Grasping at Straws:
Iraq and the Korean Analogy
John Peeler
President Bush has recently been arguing that our mission in Iraq ought to be seen as equivalent to our maintenance of troops in South Korea for more than fifty years. That he would resort to such a pathetic analogy is a measure of his desperation to lock in American commitment to a war that has lost the support of the people.
The decision to put American troops in South Korea was to defend an established government in response to a massive invasion from North Korea. It was in the strategic context of the early Cold War and the prevalent doctrine of containment of Communist expansion. The war in Iraq was an invasion BY US of another country, for the purpose of overthrowing a government objectionable to us, and replacing it with one more to our liking.
Although American troops carried the major burden in the Korean War, the defense of South Korea was conducted under United Nations authorization. The United States failed to get such authorization for invading Iraq in 2003 (in contrast, both the 1991 expulsion of Iraq from Kuwait, and the 2001 invasion of Afghanistan and overthrow of its Taliban government, were UN-authorized).
The core of Bush’s argument is that since the Korean Armistice of 1953, the United States has maintained a military presence in South Korea for more than fifty years, to deter renewed attacks from the North. It is asserted that we should expect a similar long-term commitment in Iraq. In South Korea, though, our continued presence has been steadily supported by popular majorities and by a succession of increasingly democratic governments. In Iraq, all available public opinion surveys show that the overwhelming majority of Iraqis, regardless of sect or ethnicity, want us out, now. Some elements of the political elite and the government obviously want us to stay, because we put them in power and they would have to leave with us if we left.
It is of course important to remember that South and North Korea were client states set up by the United States and the Soviet Union, respectively, after World War II, and the failure to unify them was a reflection of the Cold War (very much like East and West Germany or North and South Vietnam). Neither the South Korean regime nor that of the North was much more than a puppet in 1950, when war broke out. Over time, South Korea has become a prosperous industrial democracy.
Bush argues that Iraq could evolve in a similar way. There is a remote chance that he will be proven right, but the realities of a country divided along ethnic and religious lines, and immersed in a region suffering enormous, violent conflicts, justify extreme skepticism about Iraq’s democratic prospects.

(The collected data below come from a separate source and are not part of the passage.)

Computed values

Formula; Symmetry; System; Method; Result; measured
MoTaSSe3; P3m1; neutral interstitial tantalum, 48-atom supercell; optB88-vdW; density of states within about 0.4 eV of the Fermi level 0.341 states/eV per atom; -
ramsdellite titania (100) surface; Pnma; 18.8 Å thick film; r2SCAN; calculated band gap 3.06 eV; bulk TiO2 (anatase, I41/amd): band gap = 3.2 eV (bulk)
Computed values

| crystal | case | functional | remark | result |
|---|---|---|---|---|
| interface-adjacent H interstitial at the coherent Al0.25Ga0.75N/GaN(0001) heterointerface | 2.7 Å into the GaN from interface 1, the Ga face, (0001), of GaN against Al0.25Ga0.75N, bonded to 1 Ga + 1 N at charge +1, bonded to 3 Ga at charge -1 | TASK | one site in one model; shallow levels aren't counted | stable charge with the Fermi level at the VBM of GaN 1 e; stable charge with the Fermi level at the CBM of GaN -1 e |
| gaseous Ag(NH3)⁻ | singlet, in loosely held pieces, anion of: amminesilver | ωB97X-D3(BJ) | - | Hirshfeld charge on the Ag atom -0.87 e |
Simulation summary

* gaseous ZrCl2(NMe2), name: dichloro(dimethylamido)zirconium: ωB97M-V//ωB97X-D3(BJ) Zr 4d AO contribution to the ionized MO (vertical ionization) 69 %, Zr 5s AO contribution to the ionized MO (vertical ionization) 26 %, fraction of the vertically ionized orbital outside the occupied free-atom shells 4 %, RMS radius of the vertically ionized orbital 1.6 angstrom
* gaseous ZrF2Cl, name: chlorodifluorozirconium: ωB97M-V//ωB97X-D3(BJ) Zr 4d AO contribution to the ionized MO (vertical ionization) 65 %, Zr 5s AO contribution to the ionized MO (vertical ionization) 29 %, fraction of the vertically ionized orbital outside the occupied free-atom shells 4 %, RMS radius of the vertically ionized orbital 1.5 angstrom
* gaseous ZrCl(NH2)2, name: diamidochlorozirconium: ωB97M-V//ωB97X-D3(BJ) Zr 4d AO contribution to the ionized MO (vertical ionization) 66 %, Zr 5s AO contribution to the ionized MO (vertical ionization) 29 %, RMS radius of the vertically ionized orbital 1.6 angstrom
* gaseous ZrCl2, name: zirconium dichloride: ωB97M-V//ωB97X-D3(BJ) (remark: not a one-electron transition, so may not be a spectrum's first strong band) Zr 4d AO contribution to the ionized MO (vertical ionization) 90 %, fraction of the vertically ionized orbital outside the occupied free-atom shells 7 %, RMS radius of the vertically ionized orbital 1.3 angstrom
* gaseous ZrCl(OMe)2, name: chlorodimethoxozirconium: ωB97M-V//ωB97X-D3(BJ) Zr 4d AO contribution to the ionized MO (vertical ionization) 65 %, Zr 5s AO contribution to the ionized MO (vertical ionization) 31 %, fraction of the vertically ionized orbital outside the occupied free-atom shells 4 %, RMS radius of the vertically ionized orbital 1.6 angstrom
* gaseous ZrCp(NH2), name: amido(cyclopentadienyl)zirconium: ωB97M-V//ωB97X-D3(BJ) Zr 4d AO contribution to the ionized MO (vertical ionization) 49 %, Zr 5s AO contribution to the ionized MO (vertical ionization) 45 %, RMS radius of the vertically ionized orbital 1.9 angstrom
* gaseous Zr(NEt2)2, name: bis(diethylamido)zirconium: ωB97M-V//ωB97X-D3(BJ) (remark: a ground state's spin is unsure; spin-contaminated; not a one-electron transition, so may not be a spectrum's first strong band) Zr 4d AO contribution to the ionized MO (vertical ionization) 52 %, Zr 5s AO contribution to the ionized MO (vertical ionization) 44 %, RMS radius of the vertically ionized orbital 1.9 angstrom
* gaseous ZrCpBr2, name: dibromo(cyclopentadienyl)zirconium: ωB97M-V//ωB97X-D3(BJ) Zr 4d AO contribution to the ionized MO (vertical ionization) 77 %, Zr 5s AO contribution to the ionized MO (vertical ionization) 14 %, C 2p AO contribution to the ionized MO (vertical ionization) 4 %, RMS radius of the vertically ionized orbital 1.6 angstrom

DFT results

ordered Cd$_{0.25}$Zn$_{0.75}$Se [R3m, No. 160], +2.4% (11-20) biaxial strain
functional: r2SCAN+D3(BJ)
strain energy E$_s$: 9.633 meV per atom
mean in-plane stress σ$_∥$ (positive = tensile): 2.670 GPa

SrIrGe$_3$ [I4mm, No. 107]
functional: r²SCAN
phonon-limited in-plane resistivity ρ$_{ab}$ at 300 K: 32.61 μΩ cm
ρ$_c$ (phonon-limited, 300 K): 21.44 μΩ cm
electron-phonon coupling constant λ: 0.425
electron MFP at 300 K: 8.136 nm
Computed values

formula	symmetry	functional	splitting of the top two valence bands [eV]
C10H10Br2N2O3	P-1	r2SCAN+rVV10	0.05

Our continued presence in South Korea is intended to deter attacks by North Korea. In Iraq, notwithstanding overdrawn assertions of a threat from Iran, the fundamental mission is, and would remain, to protect Iraqis we favor from those we oppose. Those we favor will be a small minority. The longer we stay, the more the majority of Iraqis will oppose us. This is not a posture we will want to maintain for fifty years. We would be occupying a hostile country.
1 comment:
How about Sisyphus?
Well VietNam is right in some ways, isn't it. Unwinnable civil war? Republicans pulling the plug. Expansion of executive power in dubious name of national security?